Abinadi's life is undoubtedly tough to write about. Hang in there!If you just keep moving through the Book of Mormon, sooner or later you'll get to 4th Nephi. Then you can write 200 years worth of happy books.
I've never written that sad of stuff in my books. I know that when I write stuff that makes my character VERY happy, I tend to feel some of that happiness. So I can only imagine how you feel having to write about death. I guess make sure to take some time to do something on the opposite side that really makes you happy.
I can relate in my own way. I have written a part where I wept hard from my characters. It's HARD.But keep it up- I love your writing style. I don't doubt you will succeed with flying colors.

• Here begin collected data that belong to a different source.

Simulation summary

We ran MGGAC on a neutral Rh antisite on the Au site in Mg-Rh-Au compound Mg<sub>2</sub>RhAu (No. 225) (supercell of 32 atoms) and found that its density of electronic states g(E) within roughly 0.4 eV on either side of the Fermi level is 0.315 states/eV per atom.
When a neutral vacant La site (next to 3 As, 1 Sb and 2 Te) in La<sub>4</sub>SbAs<sub>2</sub>Te (No. 10) (supercell of 32 atoms) is calculated with r²SCAN, the density of electronic states g(E) within roughly 0.4 eV on either side of the Fermi level is 0.169 states/eV per atom.
We ran OFR2 on hafnium titanium telluride (HfTiTe<sub>4</sub>) (No. 74) and found that its density of electronic states g(E) within roughly 0.4 eV on either side of the Fermi level is 0.385 states/eV per atom.
When a neutral vacant C site (site 1 of 4) in zirconium tantalum carbide (Zr<sub>3</sub>Ta<sub>4</sub>C<sub>7</sub>) (No. 2) (supercell of 42 atoms) is calculated with PBEsol, the density of electronic states g(E) within roughly 0.4 eV on either side of the Fermi level is 0.247 states/eV per atom.
When Zr-site Sc in L21 Zr<sub>2</sub>TiAl (substitution level 1/16) is calculated with HSE06, the density of electronic states g(E) within roughly 0.4 eV on either side of the Fermi level is 0.481 states/eV per atom, the DOS spin polarization near E<sub>F</sub> is -35.60 %, the total magnetization of the cell is 22.57 μB and the maximum local spin moment is 1.876 μB.
We ran SOGGA on Ni-site Co (site 3 of 7) in Pt-Ni compound Pt<sub>3</sub>Ni<sub>7</sub> (No. 25) (substitution level 1/28) and found that its density of electronic states g(E) within roughly 0.4 eV on either side of the Fermi level is 1.491 states/eV per atom, its DOS spin polarization near E<sub>F</sub> is -48.69 %, its total magnetization of the cell is 22.11 μB and its maximum local spin moment is 1.849 μB.
When vanadium hafnium tantalum carbide (VHf<sub>4</sub>TaC<sub>6</sub>) (No. 1) is calculated with r²SCAN+rVV10, the density of electronic states g(E) within roughly 0.4 eV on either side of the Fermi level is 0.300 states/eV per atom.
We ran PBEsol on La-site Y in lanthanum tantalum nitride (LaTa<sub>2</sub>N<sub>4</sub>) (No. 63) (substitution level 1/6) and found that its density of electronic states g(E) within roughly 0.4 eV on either side of the Fermi level is 0.172 states/eV per atom.
When a neutral vacant C site (site 4 of 5) in TaMo<sub>2</sub>Si<sub>2</sub>C<sub>5</sub> (No. 156) (supercell of 40 atoms) is calculated with r²SCAN, the density of electronic states g(E) within roughly 0.4 eV on either side of the Fermi level is 0.475 states/eV per atom.
When W-site Zr in beta-tungsten diphosphide (substitution level 1/12) is calculated with r²SCAN+SOC, the density of electronic states g(E) within roughly 0.4 eV on either side of the Fermi level is 0.189 states/eV per atom.
We ran LDA on iron germanide (Fe<sub>2</sub>Ge) (No. 189) and found that its density of electronic states g(E) within roughly 0.4 eV on either side of the Fermi level is 0.824 states/eV per atom, its DOS spin polarization near E<sub>F</sub> is -62.27 % and its maximum local spin moment is 2.216 μB.
We ran BEEF-vdW on calcium ruthenium zinc boride (CaRu<sub>2</sub>Zn<sub>2</sub>B) (No. 123) and found that its density of electronic states g(E) within roughly 0.4 eV on either side of the Fermi level is 0.626 states/eV per atom.
When Se-site Cl (next to 1 Mn, 1 Nb and 2 V) in niobium vanadium manganese selenide (NbVMnSe<sub>4</sub>) (No. 1) (substitution level 1/16) is calculated with PBEsol, the density of electronic states g(E) within roughly 0.4 eV on either side of the Fermi level is 0.525 states/eV per atom, the DOS spin polarization near E<sub>F</sub> is -0.41 %, the total magnetization of the cell is 0.263 μB and the maximum local spin moment is 3.709 μB.
When Sc substituting for Ta in A15 Ta3Au (Pm-3n) (8.33% Sc) is calculated with OFR2, the density of electronic states g(E) within roughly 0.4 eV on either side of the Fermi level is 0.967 states/eV per atom.
We ran r²SCAN on the Ta-Ru-Pt compound Ta<sub>5</sub>Ru<sub>6</sub>Pt (No. 71) and found that its density of electronic states g(E) within roughly 0.4 eV on either side of the Fermi level is 0.540 states/eV per atom.
We ran PBEsol on O-site C in scandium oxide (Sc<sub>5</sub>O<sub>2</sub>) (No. 15) (25% C-doped) and found that its density of electronic states g(E) within roughly 0.4 eV on either side of the Fermi level is 1.091 states/eV per atom.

Also- I am sure your testimony has doubled since you've written these books from reading and studying them constantly. What an amazing gift to get!!
Don: Thanks for the encouragement!A. Riley: I've written two death scenes before, but the death was never violent, or the man so young.Ajoy: I do get emotionally tied to my characters. In one of Jack Bickman's books on writing, he points out that our characters aren't real. Get over them. Well, since I'm writing about real people, I think I get more attached. But then again, in my thriller, I swear the main character sits next to me in my car sometimes. He's a horrible navigator. And he always needs to borrow money.
how scary our profession is . . . to mourn for the lives of characters we create in situations we made up. But yours is different. You write about real people. You can't get out of killing the guy off because history tells us how he died. I have hereby chosen to never write about real people. You've convinced me.